Oooohhh . . . not you again!
AGGGHH It's so bright! . . . Close this book this very second, you nosy noodle!
Cookie has woken up on the wrong side of the bed and is very angry. You want to know why? Well, you'd have to keep reading to find out, but now Cookie's calling you annoying and telling you to mind your own business. If by chance you do stick around, you might hear about a certain roommate's terrible musical skills, why you should never let your barber try out a "new look," how it's impossible to find a hat that fits a cookie, and why an ice-cream parlor that's out of your favorite treat can be a source of desolation. Then there's the matter of a hungry bird who tries to snack on you. . . . Propelled by quirky humor and woes that every young child can relate to, Angry Cookie suggests that sometimes the best way to cheer up a grumpy lump is simply by being there -- and lending your ears.
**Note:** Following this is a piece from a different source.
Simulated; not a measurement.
{"series": "Ions by the loss of X from TiH2X, in the gas", "what_changes": "the ligand X", "about": "These values are gathered from the members' own records, and the series may have further members that aren't given here. A pair of members is compared in the methods that have both. The methods disagree on it if two put it in opposite orders, each by more than any stated margin, and it's otherwise too close to tell if one is within that margin. Signs are counted likewise. A percentage is null where the mean size is within the margin. Agreement between methods doesn't show that they're right.", "quantities": [{"quantity": "the threshold at 0 K of dissociative attachment, with the electron on what is lost, in eV", "methods_and_checks": ["A threshold is the least energy that an electron has to bring for the parts at rest, with no barrier or resonance calculated, and a negative one means that the step gives out energy. Single points in PySCF, in a triple-zeta basis with diffuse functions (quadruple zeta for CCSD(T)), on ωB97X-D3(BJ) structures, with a shared spin–orbit shift and, unless the value is vertical, zero-point energy. A member may never have been made. Thresholds of attachment aren't checked against measurements."], "members": [{"member": "e⁻ + TiCpH2 → TiH2 + Cp⁻ (X = Cp)", "note": "ωB97M-V is 0.36 eV from CCSD(T) for this value, so the main value is unsure.", "ωB97M-V": 2.26, "PBE0-D3(BJ)": 2.3, "r²SCAN-D4": 2.33, "B2GP-PLYP-D3(BJ)": 2.39, "CCSD(T)": 2.62}, {"member": "e⁻ + TiH3 → TiH2 + H⁻ (X = H)", "ωB97M-V": 1.76, "PBE0-D3(BJ)": 1.83, "r²SCAN-D4": 1.85, "B2GP-PLYP-D3(BJ)": 1.95, "CCSD(T)": 1.93}, {"member": "e⁻ + TiH2F → TiH2 + F⁻ (X = F)", "note": "In ωB97M-V, TiH2F slid away from the electronic state that it started in.", "ωB97M-V": 2.92, "PBE0-D3(BJ)": 2.94, "r²SCAN-D4": 3.09, "B2GP-PLYP-D3(BJ)": 2.96, "CCSD(T)": 3.15}, {"member": "e⁻ + TiH2Cl → TiH2 + Cl⁻ (X = Cl)", "ωB97M-V": 1.07, "PBE0-D3(BJ)": 1.13, "r²SCAN-D4": 1.23, "B2GP-PLYP-D3(BJ)": 1.2, "CCSD(T)": 1.32}], "agreement": {"margin": 0.05, "all methods": {"on_each_member's_sign": {"agree": 4, "disagree": 0}, "on_each_pair's_order": {"agree": 6, "disagree": 0}}, "PBE0-D3(BJ) against ωB97M-V": {"on_each_member's_sign": {"agree": 4, "disagree": 0}, "on_each_pair's_order": {"agree": 6, "disagree": 0}, "mean_difference": 0.0475, "mean_absolute_difference_as_percent_of_the_mean_size": 2.4, "mean_absolute_difference_in_changes_between_members_as_percent_of_their_mean_size": 2.8}, "r²SCAN-D4 against ωB97M-V": {"on_each_member's_sign": {"agree": 4, "disagree": 0}, "on_each_pair's_order": {"agree": 6, "disagree": 0}, "mean_difference": 0.123, "mean_absolute_difference_as_percent_of_the_mean_size": 6.1, "mean_absolute_difference_in_changes_between_members_as_percent_of_their_mean_size": 6.1}, "B2GP-PLYP-D3(BJ) against ωB97M-V": {"on_each_member's_sign": {"agree": 4, "disagree": 0}, "on_each_pair's_order": {"agree": 6, "disagree": 0}, "mean_difference": 0.123, "mean_absolute_difference_as_percent_of_the_mean_size": 6.1, "mean_absolute_difference_in_changes_between_members_as_percent_of_their_mean_size": 7.4}, "CCSD(T) against ωB97M-V": {"on_each_member's_sign": {"agree": 4, "disagree": 0}, "on_each_pair's_order": {"agree": 6, "disagree": 0}, "mean_difference": 0.253, "mean_absolute_difference_as_percent_of_the_mean_size": 12.6, "mean_absolute_difference_in_changes_between_members_as_percent_of_their_mean_size": 9.8}}}, {"quantity": "the threshold at 0 K of dissociative ionisation, in eV", "methods_and_checks": ["A threshold is the least energy that an electron has to bring for the parts at rest, with no barrier or resonance calculated, and a negative one means that the step gives out energy. Single points in PySCF, in a triple-zeta basis with diffuse functions (quadruple zeta for CCSD(T)), on ωB97X-D3(BJ) structures, with a shared spin–orbit shift and, unless the value is vertical, zero-point energy. A member may never have been made. The check that follows covers only the members that are marked as within it. On 16 measured thresholds of dissociative ionisation (of halomethanes, three hydrides and three carbonyls), ωB97M-V is off by a mean of 0.25 eV (2.1%), which passes the limit of 3% that was set beforehand, as do its trends."], "members": [{"member": "e⁻ + TiCpH2 → TiH2⁺ (rearranged) + Cp + 2 e⁻ (X = Cp)", "note": "TiH2⁺ has 1 new H–H contact at a bonding distance (0.77 Å). So this value isn't comparable with an intact ion's. ωB97M-V is 0.60 eV from CCSD(T) for this value, so the main value is unsure.", "ωB97M-V": 10.95, "PBE0-D3(BJ)": 10.89, "r²SCAN-D4": 10.92, "B2GP-PLYP-D3(BJ)": 11.05, "CCSD(T)": 11.55}, {"member": "e⁻ + TiH3 → TiH2⁺ (rearranged) + H + 2 e⁻ (X = H)", "note": "TiH2⁺ has 1 new H–H contact at a bonding distance (0.77 Å). So this value isn't comparable with an intact ion's.", "ωB97M-V": 9.43, "PBE0-D3(BJ)": 9.26, "r²SCAN-D4": 9.43, "B2GP-PLYP-D3(BJ)": 9.28, "CCSD(T)": 9.76}, {"member": "e⁻ + TiH2F → TiH2⁺ (rearranged) + F + 2 e⁻ (X = F)", "note": "TiH2⁺ has 1 new H–H contact at a bonding distance (0.77 Å). So this value isn't comparable with an intact ion's. ωB97M-V is 0.45 eV from CCSD(T) for this value, so the main value is unsure. In ωB97M-V, TiH2F slid away from the electronic state that it started in.", "ωB97M-V": 13.15, "PBE0-D3(BJ)": 13.02, "r²SCAN-D4": 13.28, "B2GP-PLYP-D3(BJ)": 13.14, "CCSD(T)": 13.6}, {"member": "e⁻ + TiH2Cl → TiH2⁺ (rearranged) + Cl + 2 e⁻ (X = Cl)", "note": "TiH2⁺ has 1 new H–H contact at a bonding distance (0.77 Å). So this value isn't comparable with an intact ion's. ωB97M-V is 0.40 eV from CCSD(T) for this value, so the main value is unsure.", "ωB97M-V": 11.55, "PBE0-D3(BJ)": 11.5, "r²SCAN-D4": 11.7, "B2GP-PLYP-D3(BJ)": 11.53, "CCSD(T)": 11.95}], "agreement": {"margin": 0.05, "all methods": {"on_each_member's_sign": {"agree": 4, "disagree": 0}, "on_each_pair's_order": {"agree": 6, "disagree": 0}}, "PBE0-D3(BJ) against ωB97M-V": {"on_each_member's_sign": {"agree": 4, "disagree": 0}, "on_each_pair's_order": {"agree": 6, "disagree": 0}, "mean_difference": -0.103, "mean_absolute_difference_as_percent_of_the_mean_size": 0.9, "mean_absolute_difference_in_changes_between_members_as_percent_of_their_mean_size": 3.7}, "r²SCAN-D4 against ωB97M-V": {"on_each_member's_sign": {"agree": 4, "disagree": 0}, "on_each_pair's_order": {"agree": 6, "disagree": 0}, "mean_difference": 0.0625, "mean_absolute_difference_as_percent_of_the_mean_size": 0.7, "mean_absolute_difference_in_changes_between_members_as_percent_of_their_mean_size": 5.7}, "B2GP-PLYP-D3(BJ) against ωB97M-V": {"on_each_member's_sign": {"agree": 4, "disagree": 0}, "on_each_pair's_order": {"agree": 6, "disagree": 0}, "mean_difference": -0.02, "mean_absolute_difference_as_percent_of_the_mean_size": 0.6, "mean_absolute_difference_in_changes_between_members_as_percent_of_their_mean_size": 6.5}, "CCSD(T) against ωB97M-V": {"on_each_member's_sign": {"agree": 4, "disagree": 0}, "on_each_pair's_order": {"agree": 6, "disagree": 0}, "mean_difference": 0.445, "mean_absolute_difference_as_percent_of_the_mean_size": 3.9, "mean_absolute_difference_in_changes_between_members_as_percent_of_their_mean_size": 7.3}}}, {"quantity": "the threshold at 0 K of dissociative attachment, with the electron on what remains, in eV", "methods_and_checks": ["A threshold is the least energy that an electron has to bring for the parts at rest, with no barrier or resonance calculated, and a negative one means that the step gives out energy. Single points in PySCF, in a triple-zeta basis with diffuse functions (quadruple zeta for CCSD(T)), on ωB97X-D3(BJ) structures, with a shared spin–orbit shift and, unless the value is vertical, zero-point energy. A member may never have been made. Thresholds of attachment aren't checked against measurements."], "members": [{"member": "e⁻ + TiCpH2 → TiH2⁻ + Cp (X = Cp)", "note": "The doublet of TiH2⁻ lies too close to its quartet to be sure of its spin.", "ωB97M-V": 3.5, "PBE0-D3(BJ)": 3.37, "r²SCAN-D4": 3.34, "B2GP-PLYP-D3(BJ)": 3.72, "CCSD(T)": 3.84}, {"member": "e⁻ + TiH3 → TiH2⁻ + H (X = H)", "note": "The doublet of TiH2⁻ lies too close to its quartet to be sure of its spin.", "ωB97M-V": 1.98, "PBE0-D3(BJ)": 1.75, "r²SCAN-D4": 1.85, "B2GP-PLYP-D3(BJ)": 1.96, "CCSD(T)": 2.05}, {"member": "e⁻ + TiH2F → TiH2⁻ + F (X = F)", "note": "In ωB97M-V, TiH2F slid away from the electronic state that it started in. The doublet of TiH2⁻ lies too close to its quartet to be sure of its spin.", "ωB97M-V": 5.71, "PBE0-D3(BJ)": 5.51, "r²SCAN-D4": 5.7, "B2GP-PLYP-D3(BJ)": 5.81, "CCSD(T)": 5.9}, {"member": "e⁻ + TiH2Cl → TiH2⁻ + Cl (X = Cl)", "note": "The doublet of TiH2⁻ lies too close to its quartet to be sure of its spin.", "ωB97M-V": 4.11, "PBE0-D3(BJ)": 3.99, "r²SCAN-D4": 4.12, "B2GP-PLYP-D3(BJ)": 4.2, "CCSD(T)": 4.25}], "agreement": {"margin": 0.05, "all methods": {"on_each_member's_sign": {"agree": 4, "disagree": 0}, "on_each_pair's_order": {"agree": 6, "disagree": 0}}, "PBE0-D3(BJ) against ωB97M-V": {"on_each_member's_sign": {"agree": 4, "disagree": 0}, "on_each_pair's_order": {"agree": 6, "disagree": 0}, "mean_difference": -0.17, "mean_absolute_difference_as_percent_of_the_mean_size": 4.4, "mean_absolute_difference_in_changes_between_members_as_percent_of_their_mean_size": 3.4}, "r²SCAN-D4 against ωB97M-V": {"on_each_member's_sign": {"agree": 4, "disagree": 0}, "on_each_pair's_order": {"agree": 6, "disagree": 0}, "mean_difference": -0.0725, "mean_absolute_difference_as_percent_of_the_mean_size": 2.0, "mean_absolute_difference_in_changes_between_members_as_percent_of_their_mean_size": 5.3}, "B2GP-PLYP-D3(BJ) against ωB97M-V": {"on_each_member's_sign": {"agree": 4, "disagree": 0}, "on_each_pair's_order": {"agree": 6, "disagree": 0}, "mean_difference": 0.0975, "mean_absolute_difference_as_percent_of_the_mean_size": 2.8, "mean_absolute_difference_in_changes_between_members_as_percent_of_their_mean_size": 6.2}, "CCSD(T) against ωB97M-V": {"on_each_member's_sign": {"agree": 4, "disagree": 0}, "on_each_pair's_order": {"agree": 6, "disagree": 0}, "mean_difference": 0.185, "mean_absolute_difference_as_percent_of_the_mean_size": 4.8, "mean_absolute_difference_in_changes_between_members_as_percent_of_their_mean_size": 7.3}}}]}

Angry Cookie tells the story of a cookie that wakes up on the wrong side of the bed, annoyed with the reader for intruding on his privacy. It turns out that he has an underlying reason for his anger that led him to take out those feelings on the reader. As the reader listens to Cookie's frustrations (an annoying song, a bad haircut, a dangerous bird), Cookie starts to feel better. The story shares the idea that simply being listened to by a friend can help one work through bad feelings. I liked the theme. Feelings are a topic that young children are still learning about and learning to deal with and manage so a fun book like this one that shares the importance of managing one's emotions is great. The illustrations are cute too for the most part. But there was one thing that I didn't like and it lowered my rating of the book. In two illustrations, the cookie's 'bum crack' is showing. I do not enjoy seeing this when I read a book, especially since it is so totally unnecessary to the story. Of course this won't bother every reader and if it doesn't bother you than this is a fun story to read and share. As it is, it's not one I would feel comfortable sharing with a class because I can guarantee that some student will point out this detail and I'll lose the class to giggles and wisecracks.
A storm is coming -- a big one. How does a young urban boy prepare? A lovely allegorical story about ecology and caring inspired by the ancient tale of stewardship.
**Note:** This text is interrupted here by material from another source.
correction. Spin is collinear, with a free moment. Each site and saddle is converged to 0.03 eV/Å on DFT's own forces, and each saddle's DFT curvature along its path is negative or nearly zero, unless a doubt says otherwise. Forces had an SCF tolerance of 1e-6 eV an atom, which is looser than the default. Each energy had the default, and the program's search for lower electronic states. In a magnetic slab that search keeps the order of the slab's moments.", "PBEsol": "Converged in the same way at its own lattice constant (-0.4%), with a cutoff of 420 eV. Its points began at r²SCAN+rVV10's, and it had no search of its own for other sites or paths.", "RPBE": "Converged in the same way at its own lattice constant (+1.0%), with a cutoff of 420 eV. Its points began at r²SCAN+rVV10's, and it had no search of its own for other sites or paths.", "search": "The learned potential PET-MAD-S v1.6.0 and then PET-OMAD-S v1.0.0, corrected to this case's 71 r²SCAN+rVV10 points, proposed the structures. From 36 unlike places it found 8 sites and traced 12 paths between sites, and 6 exchanges with one surface atom, of which DFT followed the lowest if it came within about 0.6 eV of the hops. Every energy here is DFT's, but which sites a saddle joins, and the stability of each point in other directions, rest on that corrected potential.", "left_out": "The energies have no zero-point or thermal part, and no spin–orbit coupling. The cell is neutral, and the surface has no defects but those named."}, "known_errors": ["Against 5 measured barriers along steps, r²SCAN+rVV10's median error is 35% (0.27 eV), and against 10 measured Ehrlich–Schwoebel barriers it is 0.15 eV (120% of their mean size), with 0.67 eV the worst. PBEsol's are 39% and 136%, and RPBE's 30% and 95%. Always guessing the median measured value would err by 18% and 0.05 eV (44%), so both miss our marks. It was noticed afterwards that one measured descent probably counts from a trap at the step's brink. Counted so, r²SCAN+rVV10's median error falls to 0.10 eV (85%), which still misses. Real steps have kinks, at which descent can be easier. On flat faces, mostly of metals, r²SCAN+rVV10's barriers have a median error of 28% against 84 measurements, which misses our mark of 20%.", "Against 26 measured adsorption energies of metal atoms, nearly all on metals, r²SCAN+rVV10's median error is 26% (0.53 eV; always guessing the measured median gives 15%), and it binds too strongly in 21. That misses our mark of 10%.", "A harder search from other starts, begun on another potential, was made for 7 random cases of this sort (1 slower one had not ended, and may do worse). It changed none of 27 barriers by over 0.03 eV, and 1 more had a value in only one of the searches. Rearranged structures are only met by chance, and it met one over 0.1 eV below the usual search's lowest in none of those cases.", "In 4 random cases at steps, one more layer with a finer k-mesh and more vacuum changed barriers by a mean of 0.02 eV (4% of their mean size) and at most 0.05 eV, and adsorption energies by a mean of 0.01 eV (1% or less of their mean size) and at most 0.01 eV. Wider terraces weren't tried."], "meanings": "An adsorption energy is from the clean slab and the free atom, and is negative where the atom binds. The terrace's hop runs along the step, between the first and second rows behind the edge's own. A barrier for descending counts from the lowest site at the brink, or from the terrace's if the brink has none. An Ehrlich–Schwoebel barrier is the descent's saddle less that of the terrace's hop. In an exchange the adatom takes the place of an atom of the edge, and pushes it out to the step's foot. Exchange on the terrace and along the foot isn't covered, though on some (100) faces it is the terrace's easier move.", "doubts": ["Some of these results are doubtful; see the notes after them."], "energies_eV": {"barrier for hopping on the terrace": {"r²SCAN+rVV10": 0.714, "PBEsol": 0.736, "RPBE": 0.703}, "barrier for hopping along the step's foot": {"r²SCAN+rVV10": 0.696, "PBEsol": 0.689, "RPBE": 0.656}, "barrier for descending by a hop": {"r²SCAN+rVV10": 1.078, "PBEsol": 1.184, "RPBE": 1.06}, "Ehrlich–Schwoebel barrier, by a hop": {"r²SCAN+rVV10": 0.873, "PBEsol": 0.892, "RPBE": 0.819}, "barrier for descending by exchange": {"r²SCAN+rVV10": 0.524, "PBEsol": 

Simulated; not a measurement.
{"material": "amorphous Ge₂Sc₂O₇ on Si", "family": "amorphous insulators on silicon, germanium and other cubic channels", "design": {"channel": "Si", "host": "Sc", "guest": "Ge", "share": 0.5, "nitrogen": 0}, "what": "one periodic stack of amorphous Ge₂Sc₂O₇ and Si(001), with two interfaces", "formula": "Sc22Ge22O93Si88", "method": "A stack is periodic, with two abrupt interfaces on Si(001), and has no native oxide, interlayer, hydrogen or fixed charge. The insulator has just enough extra anions to take the electrons of the faces' cut bonds. The insulator was melted and quenched between the faces by the learned potential PET-MAD, with every mass set to 25 u, under restraints that keep the channel whole, its back bonds free of anions, the anions apart and the film unpolarised. Then r²SCAN relaxed it for up to about eight steps at one k-point, with the channel's inner planes held, and lined up the two sides by the potentials at their atoms. The insulator's edges are medians over 6 cells of the glass alone, which PET-MAD quenched and r²SCAN relaxed. They are from PBE0 with 1/ε∞ of exact exchange, in one snapshot of PET-MAD's zero-point and 300 K vibrations. The channel's edges are HSE06's at r²SCAN's lattice, with the valence edge raised as spin–orbit coupling raises r²SCAN's. The code is our DFT code, but for the channel's lattice and spin–orbit shift and the glass's ε∞, which are VASP's.", "check_against_measurements": {"summary": "This method failed its check, against internal photoemission from one group on 12 channels and photoemission from seven groups on silicon. Between channels, a change in the insulator's conduction edge over the channel's valence edge was 0.68 eV off (root mean square), where 0.5 was allowed and predicting no change gives 0.70. A change of insulator was 0.69 eV off for electrons, against 0.64, and 0.87 for holes, against 0.92. Without silica, both were about twice as far off as predicting no change. Against internal photoemission, the conduction edges of insulators other than silica lay 0.5 eV too low on silicon, on average, and 0.5 eV too high on germanium. Barriers for holes were 0.7 eV too high on average, and Al₂O₃'s and HfO₂'s on silicon 0.9 to 2.3 eV too high. Nine of the alloy channels weren't compared, SiGe among them. The channel's gap, which the barrier for electrons subtracts, is unchecked, as are the density, the permittivity and the bonds.", "properties": {}}, "caveats": ["The potential feels no long-range field, and it sets where the ions near the interface end up, and so the interface's dipole. Melting eight pairs again in r²SCAN moved their mean barriers by up to 0.7 eV, and the standard errors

While his family readies his townhouse for an approaching storm, boarding up windows and laying in groceries, Noah heads to the back garden, where beetles are burrowing deeper into the bark and mice are stuffing their hole with moss. Quickly and efficiently, Noah sets to work building an ark for them and other backyard creatures -- salamanders and toads, snakes and spiders, even brightly colored hummingbirds. Setting out fistfuls of nuts and leaves, berries and seeds, the boy props a flashlight inside and arranges some miniature furniture for the animals to sit or sleep on. "Come," Noah whispers to his friends just as his mother calls him inside and the dark storm roars in. From an award-winning author and a Caldecott Honoree comes a quietly inspiring story about how taking action on behalf of our fellow earth travelers can help us face fearsome events.
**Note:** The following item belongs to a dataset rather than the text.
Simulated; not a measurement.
{"material": "amorphous Nb₀.₈Sn₀.₂O₂.₄ on GaN", "family": "amorphous insulators on GaN and silicon carbide", "design": {"channel": "GaN", "host": "Nb", "guest": "Sn", "share": 0.2, "nitrogen": 0}, "what": "one periodic stack of amorphous Nb₀.₈Sn₀.₂O₂.₄ and GaN(0001), with two interfaces", "formula": "Ga120Nb24Sn6H18N120O81", "method": "Quenched from the melt with the learned potential PET-MAD, and partly relaxed in r²SCAN with the channel's inner planes held. The barriers use this stack's line-up, HSE06 edges for the channel, and dielectric-dependent PBE0 edges for the vibrating glass. The channel is two mirrored halves, whose backs are capped with hydrogen and face each other across a gap.", "check_against_measurements": {"summary": "Barriers for holes were compared with 18 photoemission values from three groups, mostly of simple oxides on GaN. A change of insulator within one group's values was 0.63 eV off, against 1.03 eV for predicting no change, but among the metal oxides alone it was hardly better than predicting no change. Barriers for electrons failed the same check (1.6 eV off, no better than no change), and oxynitrides, the interface's own dipole and the other properties are unchecked.", "properties": {"barrier for holes": {"bar": "missed, with an error in a change of 0.63 eV, where 0.5 was allowed and predicting no change gives 1.03", "least_change_taken_as_resolved": "0.65 eV"}}, "failed": {"barrier for electrons": "an error in a change of 1.63 eV, against a bar of 0.50 and 1.60 for predicting no change"}}, "known_limit": "Against 12 measured cases on GaN and SiC, ten of this method's conduction edges were within about 0.8 eV, as often high as low. MgO's was about 3 eV too low, and that of an oxide of Al and Ti 1.5 eV too high. So a change in the barrier for electrons between insulators was no better than predicting none.", "caveats": ["By our own rule, a cell is partly crystallised if its cations' strongest Bragg peak is over half a perfect crystal's. Glassy ones have 0.15 to 0.4 of it, and some lie between.", "The hybrid's gaps of these glasses can miss those of real films by about 2 eV either way. Silica's is 9.9 eV against a measured 8.9 (Afanas'ev and Stesmans, 2000), and MgO's barriers on GaN are 2.3 eV for holes and 0.1 for electrons, against a measured 1.2 and 2.8 (Supardan and colleagues, 2019)."], "quench_ps": 13.8, "partly_crystallised": false, "strongest_bragg_peak_of_the_cations": 0.403, "barriers_ev": {"electrons": 0.817, "holes": 1.316}, "r2scan_gap_at_one_k_point_ev": 2.396, "largest_force_left_ev_angstrom": 0.387, "structure_from_learned_potential": {"lattice_angstrom": [[9.567, 5.524, 0.0], [-9.567, 5.524, 0.0], [0.0, 0.0, 49.309]], "sites_fractional": [["Ga", 0.9934, 0.493, 0.5663], ["Ga", 0.1599, 0.825, 0.5685], ["Ga", 0.9952, 0.9967, 0.5707], ["Ga", 0.1637, 0.3358, 0.5698], ["Ga", 0.3339, 0.67, 0.5679], ["Ga", 0.3253, 0.1557, 0.57], ["Ga", 0.5003, 0.4953, 0.5698], ["Ga", 0.662, 0.8338, 0.5704], ["Ga", 0.5016, 0.0027, 0.5681], ["Ga", 0.665, 0.3336, 0.5688], ["Ga", 0.8323, 0.6658, 0.5671], ["Ga", 0.8317, 0.1656, 0.5681], ["N", 0.163, 0.6611, 0.5554], ["N", 0.3289, 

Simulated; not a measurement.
{"material": "I4/mmm MoSi₂(001) on Pnma SrY₂O₄(001)", "family": "metals on semiconductors and insulators", "design": {"substrate": "SrY2O4", "film": "MoSi2", "fit": 1}, "method": "One abrupt interface between two stoichiometric slabs in vacuum, at 0 K, with the film strained to the substrate. Indices are on the axes of each space group's standard setting. Each crystal was relaxed beforehand in r²SCAN+rVV10 in VASP. The learned potential PET-MAD ranked its faces and endings, and with D3 chose the arrangement, and but for magnetic metals and some other magnets set the film's thinning and inner displacements and each slab's far face, which DFT holds as they are. r²SCAN+rVV10 in our DFT code (PAW, 480 eV, dipole correction) relaxed up to 6 Å on each side of the interface, and the same atoms of each slab alone, for up to three pairs of endings. The values are those of the pair with the highest work of separation less the cost of its two cuts, which is the potential's less what the bare slabs gain in DFT. Band edges are those of the unstrained bulk crystals in HSE06, plus any spin–orbit shift from r²SCAN in VASP, lined up by the atoms' potentials in each slab's middle, and followed to the interface along any field there.", "check_against_measurements": {"summary": "The barriers were compared with published measurements on 249 pairs, whatever face was measured and with a pair's two barriers related by its measured gap, and were 0.45 eV off for electrons and 0.53 for holes (root mean square), with the largest misses on wide gaps. Their differences between two substrates under one metal beat predicting none, though for electrons only narrowly without the gaps of over 5 eV, but those between two metals on one substrate didn't: they were 0.44 eV off against 0.38, though 70% of those measured at 0.2 eV or more had the right sign. The works were compared with those of 62 pairs, mostly from liquid drops on ceramics or glass and then raised by 28% (the median by which the solid metals' calculated surface energies exceed their liquids' measured surface tensions), and were 0.76 J/m² too high on average, most of all on nitrides, SiC and diamond, and their differences were worse than predicting none (1.04 against 0.54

Noah Builds an Ark does as one would expect follow the biblical story. In this version, a young boy decides to build a shelter for the animals that live in his backyard to protect them from a coming storm. Now, in real life, these animals aren't likely to seek shelter together, and the illustrations show problems with the durability of the shelter, which is understandable since it's built by a young boy. But the boy's efforts to take stewardship for the animals he cares about makes for a tender story. My favorite part of the book though are Rocco's luminous illustrations. They are absolutely stunning. The animals with the tiny furniture huddled against the rain compare interestingly with the illustrations of the boy sheltering with his family in their home. The theme of human environmental stewardship shines through loud and clear. The religious parts of the original biblical story are not to be found here, the story revolves around the boy's efforts to save the animals. An enjoyable tale of environmental care.